Yana Gorokhovskaia and Nate Schenkkan, Freedom House’s research director for strategy and senior research director, respectively, argue that democratic countries’ naiveté makes them complicit in “transnational repression" as dictators target dissidents abroad.
Certainly, there are good cases of transnational repression: Russia’s poisoning of Alexander Litvinenko in London or, as Gorokhovskaia and Schenkkan cite, Belarusian dissident journalist Raman Pratasevich. They go wrong, though, when they fail to differentiate between peaceful dissidents and terrorists who peddle ethnic hate.
The Freedom House scholars embrace a Hollywood narrative of Paul Rusesabagina, the hotelier made famous by the 2004 film Hotel Rwanda, but fumble the circumstances of his arrest and its reasons. On video, Rusesabagina called for violence. Wire transfers show his money transfers to transnational terrorist groups. Two years ago, I interviewed victims of one such attack not far from the Burundi border.
When Rusesabagina voluntarily boarded a private jet he thought would fly him to Burundi, he was seeking to convince Burundi’s president to reverse that nation’s decision to cease allowing Rusesabagina’s mercenaries from staging cross-border attacks. Celebrity and ambition do not give a get-out-of-jail-free card.
Their embrace of Laurent Munyakazi’s case is just as problematic. Yes, the U.S. returned Munyakazi to Rwanda to face genocide charges dating to the 1994 anti-Tutsi genocide. The same Justice Department has also deported 137 Nazi war criminals since the 1970s. A Rwandan court convicted him of planning and propagandizing genocide; he was Rwanda’s analog of Joseph Goebbels. Once back in Rwanda, Munyakazi doubled down on genocide denial.
That Freedom House scholars embrace his case is bizarre, even more so since tens of thousands of Hutus who also participated in the anti-Tutsi genocide faced justice, paid their dues, and reintegrated into Rwandan society, some in senior positions. By Freedom House standards, would the elimination of al Qaeda founder Osama bin Laden in his Pakistani exile or Quds Force Chief Qassem Soleimani while visiting Baghdad also be examples of transnational repression?
The threat of continued genocide is real. When Rwandans pushed out Hutu génocidaires, the United Nations failed to disarm them. UN-administered refugee camps in the Democratic Republic of Congo became engines for a new generation of terrorism. From Rwanda’s border, it is easy to see smoke from campfires of génocidaires just two miles away in Congo’s Virunga forest.
It is easy to misread societies from afar.
While diaspora activists live in the past, Rwandan society moves on.
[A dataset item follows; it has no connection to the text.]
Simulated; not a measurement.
{"formula": "FeZrSbO6", "space_group": "P312", "property": "dielectric response", "method": {"name": "r²SCAN+U (U = 2.5 eV on Fe) finite displacements for the vibrations and the Born charges, by forces and Berry phases, and HSE06 perturbation theory for the electronic permittivity, at 0 K, in its magnetic order", "program": "dft", "known_error": "In our tests of this method on magnetic insulators in which HSE06 gave a value, most of them with a U, the electronic permittivity was typically 5% from the measured one (12 crystals, whose mean errors reached 10%), and the static one typically 7% (15, many measured at room temperature, whose mean errors reached 21%)."}, "notes": ["Perturbation theory here doesn't take r²SCAN with spin, so the electronic permittivity is HSE06's, on the same structure.", "The indices and the reflectance, at normal incidence, hold well below the gap and above the vibrations, and the polarisability is by Clausius and Mossotti's relation. A single permittivity is a mean over directions, and the single index and the reflectance follow from the mean electronic permittivity. The principal indices are listed lowest first, and the birefringence is their spread.", "Tensors have x along a and y in the plane of a and b, and a Born tensor is that of the atom at its site's listed position, with a row for each direction of the field.", "The listed frequencies are harmonic, at Γ and transverse, with each degenerate set given once. Stability away from Γ wasn't calculated.", "The static permittivity is for a cell that keeps its shape, so it leaves out any part from a piezoelectric strain.", "The values leave out spin–orbit coupling.", "The remaining notes are on the crystal's structure and ground state.", "In our tests on oxides, the gap in r²SCAN with a U missed measured ones by 0.5 eV on average, and was about as often too wide as too narrow.", "r²SCAN+U can choose the wrong magnetic order, or give one to a crystal that really has none."], "structure": {"cell": {"a": 5.119, "c": 4.589}, "sites": [["Fe", "1a", 0, 0, 0], ["Zr", "1d", "1/3", "2/3", 0.5], ["Sb", "1e", "2/3", "1/3", 0], ["O", "6l", 0.3395, 0.011, 0.2357]], "relaxed_in": "r²SCAN+U (U = 2.5 eV on Fe)", "starting_structure": "a calculated one, made by putting other elements into a structure from the Materials Project or the Crystallography Open Database and relaxing it with the learned potential PET-OMat"}, "values": {"static_permittivity": 22.0, "electronic_permittivity": 4.51, "ionic_permittivity": 17.5, "refractive_index": 2.12, "principal_refractive_indices": [2.067, 2.151, 2.151], "birefringence": 0.083, "reflectance_below_the_gap": 0.129, "electronic_polarisability_Å3_per_formula_unit": 13.4, "static_permittivity_tensor": [[21.3, 0, 0], [0, 21.3, 0], [0, 0, 23.5]], "electronic_permittivity_tensor": [[4.62, 0, 0], [0, 4.62, 0], [0, 0, 4.27]], "born_charges_e": [{"site": "Fe", "mean": 3.8, "tensor": [[4.12, 0, 0], [0, 4.12, 0], [0, 0, 3.14]]}, {"site": "Zr", "mean": 6.09, "tensor": [[5.8, 0, 0], [0, 5.8, 0], [0, 0, 6.65]]}, {"site": "Sb", "mean": 5.03, "tensor": [[5.38, 0, 0], [0, 5.38, 0], [0, 0, 4.33]]}, {"site": "O", "mean": -2.49, "tensor": [[-2.46, 0.2, -0.64], [0.16, -2.64, 0.96], [-0.69, 1.12, -2.35]]}], "infrared_active_frequencies_cm-1": [130, 202, 218, 275, 301, 334, 339, 386, 414, 451, 529, 546, 628], "permittivity_that_each_adds": [0.37, 3.7, 4.08, 0.11, 4.15, 0.39, 0.05, 1.47, 1.47, 0.84, 0.22, 0.46, 0.18], "other_optical_frequencies_cm-1": [424, 578, 738], "highest_polar_longitudinal_frequency_cm-1": 754}, "ground_state": {"method": "r²SCAN+U", "program": "dft", "energy_above_hull_meV_per_atom": 53, "magnetic_order": "antiferromagnetic"}, "notes_on_the_results": {"notes": ["Of the 17.5 that the ions add to the mean permittivity, 4.15 comes from the vibration at 301 cm⁻¹ (kinetic energy 74% O, 14% Sb and 11% Fe), 4.08 from that at 218 cm⁻¹ (73% Zr, 14% O and 11% Sb) and 3.70 from that at 202 cm⁻¹ (55% Zr and 43% O). The lowest vibration that adds 0.1 or more is at 130 cm⁻¹ (57% Fe and 37% Sb), and adds 0.37. The polar vibrations' mean frequency, weighted by what each adds and taken over inverse squares, is 252 cm⁻¹.", "The lowest optical vibration's kinetic energy is 57% Fe and 37% Sb, and the highest one's 100% O.", "For comparison, the crystal was relaxed again and calculated wholly in PBEsol, with a U of 3.5 eV on Fe. Its volume there is 0.3% smaller. Its gap on the k-mesh is then 1.91 eV. That gives a mean electronic permittivity of 5.56 and a static one of 25.0, with the lowest vibration at 120 cm⁻¹. That relaxation, and any run in PBEsol with phonons or Berry phases, count in this record's times, but not in its values."]}, "run_times": {"this_property": ["r²SCAN+U finite-difference Γ-point phonons with their ground state (18 atoms, 75 k-points, spin-polarised): 6.5 min on 16 vCPUs (Intel Xeon).", "r²SCAN+U single point with Berry-phase polarisation (18 atoms, 144 k-points, spin-polarised): 48 s on 4 vCPUs (Intel Xeon).", "r²SCAN+U single point with Berry-phase polarisation, 9 runs (18 atoms, 144 k-points, spin-polarised): 17 to 54 s each on 16 vCPUs, summing to 6.2 min.", "HSE06 single point (18 atoms, 32 k-points, spin-polarised): 28 s on 16 vCPUs (AMD EPYC).", "HSE06 DFPT permittivity and Born charges with their ground state (18 atoms, 32 k-points, further k-points of its own for the field's response, spin-polarised): 4.3 min on 32 vCPUs (Intel Xeon).", "PBEsol+U single point, 2 runs (18 atoms, spin-polarised): 21 s (48 k-points) and 44 s (256 k-points) on 4 vCPUs (Intel Xeon).", "PBEsol+U relaxation (18 atoms, 48 k-points, spin-polarised, 5 steps): 29 s on 4 vCPUs (Intel Xeon).", "PBEsol+U single point with band energies, 3 runs (18 atoms, 256 k-points, spin-polarised): from 21 s (bands at 52 k-points) to 46 s (bands at 25 k-points) on 16 vCPUs (Intel Xeon), summing to 89 s.", "PBEsol+U DFPT Γ-point phonons, permittivity and Born charges with their ground state (18 atoms, 75 k-points, further k-points of its own for the field's response, spin-polarised): 2.2 min on 16 vCPUs (Intel Xeon).", "Together these used 6.9 vCPU-hours."]}}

Genocide affects societies in ways Freedom House fails to appreciate. Because many Rwandans blame political polarization and partisan rhetoric for catalyzing genocide, Rwandans today prioritize consensus and turn their backs on those who live as if 1994 never occurred. This does not mean that Rwandans embrace Paul Kagame’s government without complaint: To tune into Rwandan radio talk shows any morning underscores that.
The broader problems are moral equivalence and rationalization of terrorism. When countries refuse to acknowledge genocide as Turkey does with the Armenians, or when they argue falsely that they are equal victims of it as Hutu extremists do with Rwanda or Turks do with Greeks, they limit their ability to become true democracies.
Rwanda has conquered corruption. It has acknowledged its past, and it has embraced national reconciliation. It is not a true democracy today, but Kagame has consciously built a foundation for it to become a stable one tomorrow. Rather than side with diaspora polemicists and ethnic chauvinists, a far better strategy for Western governments and NGOs would be to recognize political culture, fairly acknowledge democratic deficits, and then partner to consolidate success. Uncritically accepting cheap propaganda from those whose goals are mired in hate is a betrayal of the mission.